Black men converting to Islam should be placed within the religious context of their communities, where religion still matters. African-Caribbean men and women continue to turn out in large numbers for religious activities. But Islam is able to do what the black church cannot - attract black men.

I have spent most of my working life in conversation with African-Caribbean converts to Islam. Two relationships stand out. I have an ongoing dialogue with an artist who converted in the mid-90s. His first visit to a predominantly African-American mosque was life-changing. Hundreds of smartly dressed black men full of self-belief, black pride, purpose and respect immediately became role models.

This is still the case today. Many black men, including Reid and Lindsay, were impressed by Islam’s African-centred preaching and positive association with blackness. After all, one of the most powerful icons of the 20th century, Malcolm X, made the journey from Christianity to Islam in search of black redemption.

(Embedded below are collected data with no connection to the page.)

First-principles data

Formula, Space group, Theory, Result
Hf5Ge2Sb2, Cmce, r2SCAN, zz component of the Ge electric-field-gradient tensor in its principal axis system 6.01 ×10²¹ V/m²; EFG asymmetry parameter η at the Ge site 0.09; magnitude of CQ(Ge) 28.5 MHz; highest Ge NQR frequency 4.74 MHz; zz component of the Sb electric-field-gradient tensor in its principal axis system 6.81 ×10²¹ V/m²; EFG asymmetry parameter η at the Sb site 0.41
PdNi4Mn, F-43m, r2SCAN, zz component of the Mn electric-field-gradient tensor in its principal axis system 0.00 ×10²¹ V/m²; zz component of the Ni electric-field-gradient tensor in its principal axis system 1.88 ×10²¹ V/m²; EFG asymmetry parameter η at the Ni site 0.00; magnitude of CQ(Ni) 7.35 MHz; highest Ni NQR frequency 3.67 MHz; zz component of the Pd electric-field-gradient tensor in its principal axis system 0.00 ×10²¹ V/m²
Sn4Ni3MgLa2, P-4m2, r2SCAN, zz component of the La electric-field-gradient tensor in its principal axis system 5.88 ×10²¹ V/m²; EFG asymmetry parameter η at the La site 0.10; magnitude of CQ(La) 29.3 MHz; highest La NQR frequency 6.27 MHz; zz component of the Mg electric-field-gradient tensor in its principal axis system -0.61 ×10²¹ V/m²; EFG asymmetry parameter η at the Mg site 0.00
AlMgLa2, Imm2, r2SCAN, zz component of the Mg electric-field-gradient tensor in its principal axis system 0.49 ×10²¹ V/m²; EFG asymmetry parameter η at the Mg site 0.42; magnitude of CQ(Mg) 2.36 MHz; highest Mg NQR frequency 0.686 MHz; zz component of the Al electric-field-gradient tensor in its principal axis system -1.44 ×10²¹ V/m²; EFG asymmetry parameter η at the Al site 0.75
CoFe3, P21/m, r2SCAN, zz component of the Co electric-field-gradient tensor in its principal axis system -1.73 ×10²¹ V/m²; EFG asymmetry parameter η at the Co site 0.93; magnitude of CQ(Co) 17.6 MHz; highest Co NQR frequency 3.42 MHz
Ba2Ag5Zn3, P-4m2, r2SCAN, zz component of the Ba electric-field-gradient tensor in its principal axis system 1.87 ×10²¹ V/m²; EFG asymmetry parameter η at the Ba site 0.53; magnitude of CQ(Ba) 10.6 MHz; highest Ba NQR frequency 5.57 MHz
Bi2In2K3, Immm, r²SCAN+rVV10, zz component of the In electric-field-gradient tensor in its principal axis system 12.9 ×10²¹ V/m²; EFG asymmetry parameter η at the In site 0.68; magnitude of CQ(In) 241 MHz; highest In NQR frequency 38.6 MHz; zz component of the Bi electric-field-gradient tensor in its principal axis system -38.1 ×10²¹ V/m²; EFG asymmetry parameter η at the Bi site 0.87
VWMo, C2/m, r2SCAN, zz component of the Mo electric-field-gradient tensor in its principal axis system 1.00 ×10²¹ V/m²; EFG asymmetry parameter η at the Mo site 0.72; magnitude of CQ(Mo) 0.532 MHz; highest Mo NQR frequency 0.147 MHz
AuAgLaSi2, I-4m2, r2SCAN, zz component of the La electric-field-gradient tensor in its principal axis system 1.70 ×10²¹ V/m²; EFG asymmetry parameter η at the La site 0.00; magnitude of CQ(La) 8.49 MHz; highest La NQR frequency 1.82 MHz; zz component of the Ag electric-field-gradient tensor in its principal axis system -3.84 ×10²¹ V/m²; EFG asymmetry parameter η at the Ag site 0.00
ErNiGe3, Cmmm, r2SCAN, zz component of the Ni electric-field-gradient tensor in its principal axis system -3.28 ×10²¹ V/m²; EFG asymmetry parameter η at the Ni site 0.14; magnitude of CQ(Ni) 12.9 MHz; highest Ni NQR frequency 6.45 MHz
CrZn2O4, Imma, r²SCAN+U, zz component of the Cr electric-field-gradient tensor in its principal axis system -6.22 ×10²¹ V/m²; EFG asymmetry parameter η at the Cr site 0.94; magnitude of CQ(Cr) 22.6 MHz; highest Cr NQR frequency 12.8 MHz
HfLi2Br6, P-31c, r²SCAN+rVV10, zz component of the Hf electric-field-gradient tensor in its principal axis system 0.23 ×10²¹ V/m²; EFG asymmetry parameter η at the Hf site 0.00; magnitude of CQ(Hf) 19.1 MHz; highest Hf NQR frequency 4.10 MHz; zz component of the Br electric-field-gradient tensor in its principal axis system 11.9 ×10²¹ V/m²; EFG asymmetry parameter η at the Br site 0.07
UCdSr2S5, Cmc21, r²SCAN+rVV10, zz component of the Cd electric-field-gradient tensor in its principal axis system 16.1 ×10²¹ V/m²; EFG asymmetry parameter η at the Cd site 0.59
Pa2PbSe6, P-31m, r²SCAN+rVV10, zz component of the Pb electric-field-gradient tensor in its principal axis system -0.81 ×10²¹ V/m²; EFG asymmetry parameter η at the Pb site 0.00; zz component of the Pa electric-field-gradient tensor in its principal axis system 7.22 ×10²¹ V/m²; EFG asymmetry parameter η at the Pa site 0.00; zz component of the Se electric-field-gradient tensor in its principal axis system 6.43 ×10²¹ V/m²; EFG asymmetry parameter η at the Se site 0.48
RhAcLi2H8, P-3m1, r2SCAN, zz component of the Li electric-field-gradient tensor in its principal axis system 0.033 ×10²¹ V/m²; EFG asymmetry parameter η at the Li site 0.00; magnitude of CQ(Li) 0.032 MHz; highest Li NQR frequency 0.016 MHz; zz component of the Ac electric-field-gradient tensor in its principal axis system -27.2 ×10²¹ V/m²; EFG asymmetry parameter η at the Ac site 0.00
AuCu2Sc, Pmmn, r2SCAN, zz component of the Sc electric-field-gradient tensor in its principal axis system 1.20 ×10²¹ V/m²; EFG asymmetry parameter η at the Sc site 0.21; magnitude of CQ(Sc) 6.40 MHz; highest Sc NQR frequency 1.36 MHz; zz component of the Cu electric-field-gradient tensor in its principal axis system 1.32 ×10²¹ V/m²; EFG asymmetry parameter η at the Cu site 0.38
Rh2Ni3, I4/mmm, r2SCAN, zz component of the Rh electric-field-gradient tensor in its principal axis system -0.29 ×10²¹ V/m²; EFG asymmetry parameter η at the Rh site 0.00
HfFe6Ge6, Immm, r2SCAN, zz component of the Hf electric-field-gradient tensor in its principal axis system -8.70 ×10²¹ V/m²; EFG asymmetry parameter η at the Hf site 0.16; magnitude of CQ(Hf) 709 MHz; highest Hf NQR frequency 152 MHz
Ag2PdSc8, C2/m, r2SCAN, zz component of the Pd electric-field-gradient tensor in its principal axis system -5.11 ×10²¹ V/m²; EFG asymmetry parameter η at the Pd site 0.49; magnitude of CQ(Pd) 81.5 MHz; highest Pd NQR frequency 23.4 MHz; zz component of the Ag electric-field-gradient tensor in its principal axis system -8.45 ×10²¹ V/m²; EFG asymmetry parameter η at the Ag site 0.32
RuLa2KO6, P21/c, r2SCAN, zz component of the K electric-field-gradient tensor in its principal axis system -3.38 ×10²¹ V/m²; EFG asymmetry parameter η at the K site 0.20; magnitude of CQ(K) 4.93 MHz; highest K NQR frequency 2.48 MHz; zz component of the La electric-field-gradient tensor in its principal axis system -16.7 ×10²¹ V/m²; EFG asymmetry parameter η at the La site 0.83
NiNa2Br4, Cmmm, r²SCAN+U+rVV10, zz component of the Na electric-field-gradient tensor in its principal axis system -0.41 ×10²¹ V/m²; EFG asymmetry parameter η at the Na site 0.24; magnitude of CQ(Na) 1.04 MHz; highest Na NQR frequency 0.523 MHz; zz component of the Ni electric-field-gradient tensor in its principal axis system -1.01 ×10²¹ V/m²; EFG asymmetry parameter η at the Ni site 0.00
PtAgSe4, Imma, r²SCAN+rVV10, zz component of the Ag electric-field-gradient tensor in its principal axis system -19.5 ×10²¹ V/m²; EFG asymmetry parameter η at the Ag site 0.36
C10H8Cu2N8, P21/c, r²SCAN+rVV10, zz component of the Cu electric-field-gradient tensor in its principal axis system 6.01 ×10²¹ V/m²; EFG asymmetry parameter η at the Cu site 0.99; magnitude of CQ(Cu) 32.0 MHz; highest Cu NQR frequency 18.4 MHz
M'-type TaGdO4, -, r2SCAN, zz component of the Gd electric-field-gradient tensor in its principal axis system -8.39 ×10²¹ V/m²; EFG asymmetry parameter η at the Gd site 0.22; magnitude of CQ(Gd) 257 MHz; highest Gd NQR frequency 130 MHz; zz component of the Ta electric-field-gradient tensor in its principal axis system -28.6 ×10²¹ V/m²; EFG asymmetry parameter η at the Ta site 0.23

I have a nephew who recently converted while serving a prison sentence. Spending an inordinate amount of time alone in his cell, he took to reading the Bible and the Qur’an to pass the time. Intrigued by the notion that Islam was the last testament, God’s final revelation, he pursued his interest by attending lessons with the imam assigned to the prison chaplaincy. Convinced, he became a devotee.

Most African-Caribbean men converting to Islam do so because it is a religion with a capacity to give their lives hope and meaning. There will always be a few captivated by extremist versions of Islam that exploit the continued disaffection and marginalisation of working-class black youth. After all, with as little potential for social mobility as their migrant grandparents, it is difficult to sell them Tony Blair’s New Labour dream of living in a meritocratic “stakeholder’’ British society.

As is the case with the white middle-class corporate executives, there will always be a small number of impressionable converts, from the poorest communities, who are lured on to the paths of unrighteousness.